* WHAT TO PRODUCE
Within the listing below, tally the lines where the word "BLYP" appears, and answer with nothing but the tally.

+-------+

Relaxed structures: Cu3Al

A uniaxial stress strained Cu3Al along [111]. Positive strain is tensile. The atoms and the rest of the lattice relaxed, so that the only stress is the imposed one.

Cu3Al (Fm-3m), relaxed in r2SCAN+D3(BJ) (our DFT code):
{"group": "Fm-3m", "cell": {"a": 5.739}, "sites": [["Al", "4b", 0, 0, 0.5], ["Cu", "4a", 0, 0, 0], ["Cu", "8c", 0.25, 0.25, 0.25]]}

Cu3Al (Fm-3m), relaxed in MS-PBEl (VASP):
{"group": "Fm-3m", "cell": {"a": 5.784}, "sites": [["Al", "4b", 0, 0, 0.5], ["Cu", "4a", 0, 0, 0], ["Cu", "8c", 0.25, 0.25, 0.25]]}

Cu3Al (Fm-3m), relaxed in BLYP (SIESTA):
{"group": "Fm-3m", "cell": {"a": 5.936}, "sites": [["Al", "4b", 0, 0, 0.5], ["Cu", "4a", 0, 0, 0], ["Cu", "8c", 0.25, 0.25, 0.25]]}

Cu3Al (Fm-3m), -1.5% uniaxial strain along [111], relaxed in r2SCAN (our DFT code):
{"group": "R-3m", "cell": {"a": 4.1, "c": 9.865}, "sites": [["Al", "3b", 0, 0, 0.5], ["Cu", "3a", 0, 0, 0], ["Cu", "6c", 0, 0, 0.25]]}

Cu3Al (Fm-3m), -1.5% uniaxial strain along [111], relaxed in PBEsol (our DFT code):
{"group": "R-3m", "cell": {"a": 4.089, "c": 9.84}, "sites": [["Al", "3b", 0, 0, 0.5], ["Cu", "3a", 0, 0, 0], ["Cu", "6c", 0, 0, 0.25]]}

Cu3Al (Fm-3m), -1.5% uniaxial strain along [111], relaxed in r2SCAN+D3(BJ) (our DFT code):
{"group": "R-3m", "cell": {"a": 4.069, "c": 9.792}, "sites": [["Al", "3b", 0, 0, 0.5], ["Cu", "3a", 0, 0, 0], ["Cu", "6c", 0, 0, 0.25]]}

Cu3Al (Fm-3m), -1.5% uniaxial strain along [111], relaxed in MS-PBEl (VASP):
{"group": "R-3m", "cell": {"a": 4.101, "c": 9.869}, "sites": [["Al", "3b", 0, 0, 0.5], ["Cu", "3a", 0, 0, 0], ["Cu", "6c", 0, 0, 0.2499]]}

Cu3Al (Fm-3m), -1.5% uniaxial strain along [111], relaxed in HSE06 (our DFT code):
{"group": "R-3m", "cell": {"a": 4.15, "c": 9.976}, "sites": [["Al", "3b", 0, 0, 0.5], ["Cu", "3a", 0, 0, 0], ["Cu", "6c", 0, 0, 0.2501]]}

Cu3Al (Fm-3m), -1.5% uniaxial strain along [111], relaxed in BLYP (SIESTA):
{"group": "R-3m", "cell": {"a": 4.209, "c": 10.127}, "sites": [["Al", "3b", 0, 0, 0.5], ["Cu", "3a", 0, 0, 0], ["Cu", "6c", 0, 0, 0.2499]]}

Cu3Al (Fm-3m), -0.75% uniaxial strain along [111], relaxed in r2SCAN (our DFT code):
{"group": "R-3m", "cell": {"a": 4.094, "c": 9.94}, "sites": [["Al", "3b", 0, 0, 0.5], ["Cu", "3a", 0, 0, 0], ["Cu", "6c", 0, 0, 0.25]]}

Cu3Al (Fm-3m), -0.75% uniaxial strain along [111], relaxed in PBEsol (our DFT code):
{"group": "R-3m", "cell": {"a": 4.084, "c": 9.915}, "sites": [["Al", "3b", 0, 0, 0.5], ["Cu", "3a", 0, 0, 0], ["Cu", "6c", 0, 0, 0.25]]}

Cu3Al (Fm-3m), -0.75% uniaxial strain along [111], relaxed in r2SCAN+D3(BJ) (our DFT code):
{"group": "R-3m", "cell": {"a": 4.064, "c": 9.866}, "sites": [["Al", "3b", 0, 0, 0.5], ["Cu", "3a", 0, 0, 0], ["Cu", "6c", 0, 0, 0.25]]}

Cu3Al (Fm-3m), -0.75% uniaxial strain along [111], relaxed in MS-PBEl (VASP):
{"group": "R-3m", "cell": {"a": 4.096, "c": 9.944}, "sites": [["Al", "3b", 0, 0, 0.5], ["Cu", "3a", 0, 0, 0], ["Cu", "6c", 0, 0, 0.25]]}

Cu3Al (Fm-3m), -0.75% uniaxial strain along [111], relaxed in HSE06 (our DFT code):
{"group": "R-3m", "cell": {"a": 4.143, "c": 10.052}, "sites": [["Al", "3b", 0, 0, 0.5], ["Cu", "3a", 0, 0, 0], ["Cu", "6c", 0, 0, 0.25]]}

Cu3Al (Fm-3m), -0.75% uniaxial strain along [111], relaxed in BLYP (SIESTA):
{"group": "R-3m", "cell": {"a": 4.203, "c": 10.204}, "sites": [["Al", "3b", 0, 0, 0.5], ["Cu", "3a", 0, 0, 0], ["Cu", "6c", 0, 0, 0.25]]}

Cu3Al (Fm-3m), +0.75% uniaxial strain along [111], relaxed in r2SCAN (our DFT code):
{"group": "R-3m", "cell": {"a": 4.083, "c": 10.09}, "sites": [["Al", "3b", 0, 0, 0.5], ["Cu", "3a", 0, 0, 0], ["Cu", "6c", 0, 0, 0.25]]}

Cu3Al (Fm-3m), +0.75% uniaxial strain along [111], relaxed in PBEsol (our DFT code):
{"group": "R-3m", "cell": {"a": 4.073, "c": 10.065}, "sites": [["Al", "3b", 0, 0, 0.5], ["Cu", "3a", 0, 0, 0], ["Cu", "6c", 0, 0, 0.25]]}

Cu3Al (Fm-3m), +0.75% uniaxial strain along [111], relaxed in r2SCAN+D3(BJ) (our DFT code):
{"group": "R-3m", "cell": {"a": 4.053, "c": 10.015}, "sites": [["Al", "3b", 0, 0, 0.5], ["Cu", "3a", 0, 0, 0], ["Cu", "6c", 0, 0, 0.25]]}

Cu3Al (Fm-3m), +0.75% uniaxial strain along [111], relaxed in MS-PBEl (VASP):
{"group": "R-3m", "cell": {"a": 4.085, "c": 10.094}, "sites": [["Al", "3b", 0, 0, 0.5], ["Cu", "3a", 0, 0, 0], ["Cu", "6c", 0, 0, 0.25]]}

Cu3Al (Fm-3m), +0.75% uniaxial strain along [111], relaxed in HSE06 (our DFT code):
{"group": "R-3m", "cell": {"a": 4.127, "c": 10.203}, "sites": [["Al", "3b", 0, 0, 0.5], ["Cu", "3a", 0, 0, 0], ["Cu", "6c", 0, 0, 0.25]]}

Cu3Al (Fm-3m), +0.75% uniaxial strain along [111], relaxed in BLYP (SIESTA):
{"group": "R-3m", "cell": {"a": 4.191, "c": 10.358}, "sites": [["Al", "3b", 0, 0, 0.5], ["Cu", "3a", 0, 0, 0], ["Cu", "6c", 0, 0, 0.25]]}

Cu3Al (Fm-3m), +1.5% uniaxial strain along [111], relaxed in r2SCAN (our DFT code):
{"group": "R-3m", "cell": {"a": 4.078, "c": 10.165}, "sites": [["Al", "3b", 0, 0, 0.5], ["Cu", "3a", 0, 0, 0], ["Cu", "6c", 0, 0, 0.25]]}

Cu3Al (Fm-3m), +1.5% uniaxial strain along [111], relaxed in PBEsol (our DFT code):
{"group": "R-3m", "cell": {"a": 4.067, "c": 10.14}, "sites": [["Al", "3b", 0, 0, 0.5], ["Cu", "3a", 0, 0, 0], ["Cu", "6c", 0, 0, 0.25]]}

Cu3Al (Fm-3m), +1.5% uniaxial strain along [111], relaxed in AM05 (VASP):
{"group": "R-3m", "cell": {"a": 4.07, "c": 10.144}, "sites": [["Al", "3b", 0, 0, 0.5], ["Cu", "3a", 0, 0, 0], ["Cu", "6c", 0, 0, 0.2501]]}

Cu3Al (Fm-3m), +1.5% uniaxial strain along [111], relaxed in r2SCAN+D3(BJ) (our DFT code):
{"group": "R-3m", "cell": {"a": 4.047, "c": 10.09}, "sites": [["Al", "3b", 0, 0, 0.5], ["Cu", "3a", 0, 0, 0], ["Cu", "6c", 0, 0, 0.25]]}

Cu3Al (Fm-3m), +1.5% uniaxial strain along [111], relaxed in MS-PBEl (VASP):
{"group": "R-3m", "cell": {"a": 4.08, "c": 10.169}, "sites": [["Al", "3b", 0, 0, 0.5], ["Cu", "3a", 0, 0, 0], ["Cu", "6c", 0, 0, 0.25]]}

Cu3Al (Fm-3m), +1.5% uniaxial strain along [111], relaxed in HSE06 (our DFT code):
{"group": "R-3m", "cell": {"a": 4.122, "c": 10.279}, "sites": [["Al", "3b", 0, 0, 0.5], ["Cu", "3a", 0, 0, 0], ["Cu", "6c", 0, 0, 0.2499]]}

Cu3Al (Fm-3m), +1.5% uniaxial strain along [111], relaxed in BLYP (SIESTA):
{"group": "R-3m", "cell": {"a": 4.186, "c": 10.435}, "sites": [["Al", "3b", 0, 0, 0.5], ["Cu", "3a", 0, 0, 0], ["Cu", "6c", 0, 0, 0.25]]}

Cu3Al (Fm-3m), +1.5% uniaxial strain along [111], other dimensions held, relaxed in r2SCAN (our DFT code):
{"group": "R-3m", "cell": {"a": 4.089, "c": 10.165}, "sites": [["Al", "3b", 0, 0, 0.5], ["Cu", "3a", 0, 0, 0], ["Cu", "6c", 0, 0, 0.25]]}

Cu3Al (Fm-3m), +1.5% uniaxial strain along [111], other dimensions held, relaxed in PBEsol (our DFT code):
{"group": "R-3m", "cell": {"a": 4.078, "c": 10.14}, "sites": [["Al", "3b", 0, 0, 0.5], ["Cu", "3a", 0, 0, 0], ["Cu", "6c", 0, 0, 0.25]]}

Cu3Al (Fm-3m), +1.5% uniaxial strain along [111], other dimensions held, relaxed in r2SCAN+D3(BJ) (our DFT code):
{"group": "R-3m", "cell": {"a": 4.058, "c": 10.09}, "sites": [["Al", "3b", 0, 0, 0.5], ["Cu", "3a", 0, 0, 0], ["Cu", "6c", 0, 0, 0.25]]}

Cu3Al (Fm-3m), +1.5% uniaxial strain along [111], other dimensions held, relaxed in MS-PBEl (VASP):
{"group": "R-3m", "cell": {"a": 4.09, "c": 10.169}, "sites": [["Al", "3b", 0, 0, 0.5], ["Cu", "3a", 0, 0, 0], ["Cu", "6c", 0, 0, 0.25]]}

Cu3Al (Fm-3m), +1.5% uniaxial strain along [111], other dimensions held, relaxed in HSE06 (our DFT code):
{"group": "R-3m", "cell": {"a": 4.135, "c": 10.279}, "sites": [["Al", "3b", 0, 0, 0.5], ["Cu", "3a", 0, 0, 0], ["Cu", "6c", 0, 0, 0.2499]]}

Cu3Al (Fm-3m), +1.5% uniaxial strain along [111], other dimensions held, relaxed in BLYP (SIESTA):
{"group": "R-3m", "cell": {"a": 4.197, "c": 10.435}, "sites": [["Al", "3b", 0, 0, 0.5], ["Cu", "3a", 0, 0, 0], ["Cu", "6c", 0, 0, 0.25]]}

+-------+

* SOLUTION TO THE PROBLEM
6